Living 48 minutes from Midtown Manhattan and its seemingly endless inventory of elegant French restaurants, bistros and cafes definitely has its advantages; but this time we decided to aim our GPS West to see if we could discover a more “country inn” type of establishment to fill the bill.
We recognize that our Garmin Novi GPS is, in reality, a marvelous electronic Ouija board. We touch the screen, ask a question:
“Hermione, (that’s what we call our GPS because she speaks with a British accent) is there a fine French country inn within a half tank of gas west of our home here in Maplewood, New Jersey?”
“Re-Calculating… at the bottom of the driveway – turn – left.”
And in an instant [well, more like 45 minutes], we arrived in Flanders, New Jersey and Silver Spring Farm French Restaurant. This charming Inn is conveniently located very close to Route 80 near Budd Lake and the hamlet of Mount Olive.
Arriving an hour earlier than our 5:00 reservations, we were, none the less, greeted by the “Grande Dame” of the Inn herself, Jacqueline Ivaldi. Standing with perfect posture at the reservations station, she smiled and said, “Bienvenue! Welcome to Silver Spring Farm.”
“Thank you, we are an hour early and we’re wondering if we could get an early seating.”
Feigning, seriousness she actually walked back into an empty dining room peered around and then returned to the station. “Yes, you are in luck” she said, “We can squeeze you in.”
We all had a good laugh and knew immediately that we had made the right decision to visit with Jacqueline, her husband Chef Guy Ivaldi, and their son Jean-Jacques (who trained at the renowned Hotel School of Lausanne, Switzerland) They have been running The French Restaurant at Silver Spring Farm since the early 1940’s. Here refugees from a devastated Post WWII France could get out of their strange and unfamiliar New York City environs and “vacation” not too far from the city for a weekend or sometimes longer with conviviality, bonhomie and, of course, incomparable French cuisine.

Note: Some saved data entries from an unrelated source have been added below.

Computed values

BiLiSe2 (Fdd2, No. 43)
functional: r2SCAN+rVV10
theoretical density: 6.43 g/cm^3
E_compound − E_competing phases: 27 meV/atom
crystal binding energy relative to isolated atoms: 3.19 eV per atom

Ca3HgTe (P4/nmm, No. 129)
functional: a learned potential, which relaxed it where DFT didn't
MLIP-relaxed volume: 31.60 Å^3/atom
formation energy from geometry optimization with a machine learning interatomic potential alone: -0.913 eV per atom
ML-predicted energy above hull at the ML-relaxed geometry: 114 meV/atom

LiRbS (P4/nmm, No. 129)
functional: LDA
1/α at 30.4 nm (TDDFT): 62.6 nm
1/α at 58.4 nm (TDDFT): 13.3 nm
reflectance at a wavelength of 30.4 nm from time-dependent density functional theory: 0.35 %
reflectance at a wavelength of 58.4 nm from time-dependent density functional theory: 3.9 %
absorption length ratio L_abs(30.4 nm)/L_abs(58.4 nm): 4.7

lithium niobate-type magnesium titanate
functional: HSE06
calculated direct band gap: 5.32 eV
measured: MgTiO3 (R-3): band gap = 3.7 eV (298 K)

PbS4Sb2 (R-3m, No. 166)
functional: HSE06
calculated energy gap: 1.13 eV
measured: PbS4Sb2 (zinkenite, orthorhombic): band gap = 1.38 eV (77 K, photoconductivity spectra)

CPbTh3 (Pm-3m, No. 221), wavelength: 450, thickness: 10
functional: PBEsol, from the optical spectrum
plasma frequency of the conduction electrons: 4.62 eV

I2PY2 (P-3m1, No. 164)
functional: r2SCAN+rVV10
magnetization M: 0.00 Bohr magnetons per atom

CaCl6LaLi (P3, No. 143)
functional: r2SCAN+rVV10
volume: 22.4 Å^3/atom

silver aluminum sulfide (AgAlS2) (P-4m2, No. 115)
functional: r²SCAN
magnetization M: 0.00 Bohr magnetons per atom

H2NiTa (Cmcm, No. 63)
functional: r²SCAN
theoretical density: 11.96 g/cm^3
crystal binding energy relative to isolated atoms: 4.48 eV per atom
density of states at the Fermi level: 0.30 per eV per atom

BaBi2Pd2 (P4/nmm, No. 129)
functional: r2SCAN+rVV10
theoretical density: 9.79 g/cm^3
E_compound − E_competing phases: -52 meV/atom
crystal binding energy relative to isolated atoms: 3.94 eV per atom
density of states at the Fermi level: 0.53 per eV per atom

AlAuZn (F-43m, No. 216)
functional: r²SCAN
optical transmission window width above the lowest-energy plasmon: 0.00 eV
width of the spectral range with hyperbolic behavior: 0.00 eV
chroma in the L*a*b* color space: 25
lightness index L*: 94
colour coordinate a*: -7
b* color value (+ yellow, − blue): 24

CdF6Pb (R-3, No. 148)
functional: HSE06, on the structure from r2SCAN
ion-clamped dielectric constant from the HSE06 hybrid functional: 2.38

AlBMgO4 (Pnma, No. 62)
functional: HSE06
volume: 8.6 Å^3/atom
measured: volume = 8.66 Å³/atom (diffraction)

KSb3Se8Sm2 (Pnma, No. 62)
functional: r2SCAN+rVV10
lowest optical phonon frequency: -21 cm^-1
maximum zone-center phonon frequency with LO-TO splitting: 225 cm^-1

InNTi2 MAX phase
functional: r2SCAN+rVV10
theoretical density: 6.58 g/cm^3
E_compound − E_competing phases: -54 meV/atom
crystal binding energy relative to isolated atoms: 5.58 eV per atom
density of states at the Fermi level: 0.53 per eV per atom
measured: density = 6.54 g/cm³ (hexagonal, X-ray density)

CsNaS (P4/nmm, No. 129)
functional: r2SCAN, of the electrons alone, at long wavelengths
optical birefringence: 0.004
n: 1.897

CoKTe2 (P-3m1, No. 164), element: Te
functional: a learned potential, harmonic, on a structure that the potential relaxed and DFT didn't
frequency of the softest zone-centre optic mode with a machine-learning interatomic potential (negative when imaginary): 98 cm^-1
ML-potential frequency of the top Gamma-point phonon excluding the LO shift: 236 cm^-1
minimum phonon frequency over cell-doubling q-points with a machine-learned interatomic potential (negative values denote imaginary frequencies): 33 cm^-1
MLIP minimum phonon frequency ω_min (negative if imaginary, otherwise 0): 0 cm^-1
upper limit of the phonon spectrum predicted by an ML potential: 242 cm^-1
⟨ωph⟩ (ML potential): 142 cm^-1

DyO6Pb2Ta (R3, No. 146)
functional: r2SCAN, at 0 K, by one route
spontaneous polarization Ps: 62.7 μC cm⁻²

CuFeGa2Te4 (P3m1)
functional: r2SCAN+rVV10
volume: 27.8 Å^3/atom

BaSn3Zn (I4mm, No. 107)
functional: r2SCAN, from the optical spectrum
plasma frequency of the conduction electrons: 5.71 eV

Cl3Na4PZn (P-3m1, No. 164)
functional: r2SCAN+rVV10 with independent particles and HSE06's gap, where absorption reaches 1 per μm
remark: by direct transitions alone, 0.07 eV above the indirect gap
photon energy at α = 1 × 10⁴ cm⁻¹: 2.41 eV

LiOs2Be7Si2 (P3m1)
functional: r²SCAN
volume: 9.7 Å^3/atom

NaNb2S4 (Pmm2, No. 25)
functional: r2SCAN+rVV10
theoretical density: 3.98 g/cm^3
E_compound − E_competing phases: 16 meV/atom
crystal binding energy relative to isolated atoms: 5.25 eV per atom
density of states at the Fermi level: 0.38 per eV per atom

AsLiTi (Pnma, No. 62)
functional: r²SCAN
volume: 14.8 Å^3/atom

La3Pd4Si4 (Immm)
functional: r²SCAN
theoretical density: 7.02 g/cm^3
E_compound − E_competing phases: 0 meV/atom
crystal binding energy relative to isolated atoms: 5.25 eV per atom
density of states at the Fermi level: 0.68 per eV per atom

Na2Li2MgP2 (R-3m)
functional: r2SCAN+rVV10
volume: 17.6 Å^3/atom

zinc-blende GeSi (F-43m)
functional: r2SCAN, of the electrons alone, at long wavelengths
optical birefringence: 0.000
n: 3.587

GaInO3 (R3c, No. 161)
functional: HSE06
calculated energy gap: 3.43 eV
measured: GaInO3 (β-Ga2O3 type, C2/m): band gap = 3.3 eV (approximate)

BiCaK (Pnma, No. 62), temperature: 300
functional: Boltzmann equation in PET-MAD (on a structure that the potential relaxed and DFT didn't)
phonon MFP at 50% of cumulative κL at room temperature from the Boltzmann transport equation with an MLIP: 31.8 nm

ThTiBr4Cl4 (C2)
functional: r2SCAN+rVV10
calculated Kane energy EP of the lowest direct interband transition: 0.25 eV

BaAg2CuSe3 (P21/m)
functional: r²SCAN
theoretical density: 6.65 g/cm^3
E_compound − E_competing phases: 92 meV/atom
crystal binding energy relative to isolated atoms: 3.46 eV per atom
density of states at the Fermi level: 0.10 per eV per atom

Silver Spring Farm has a website, so I won’t waste time here listing their unique and distinguished menu here. I will, however, give two pieces of advice. First, go there hungry. The portions are generous and irresistible; and, trust me; you do not want to find yourself full before the dessert. Second, ask about off-the-menu specials. I had a chicken, beef, lamb sampler in three different sauces that I can re-experience days later by simply closing my eyes and touching the tip of my tongue to my palate, yum.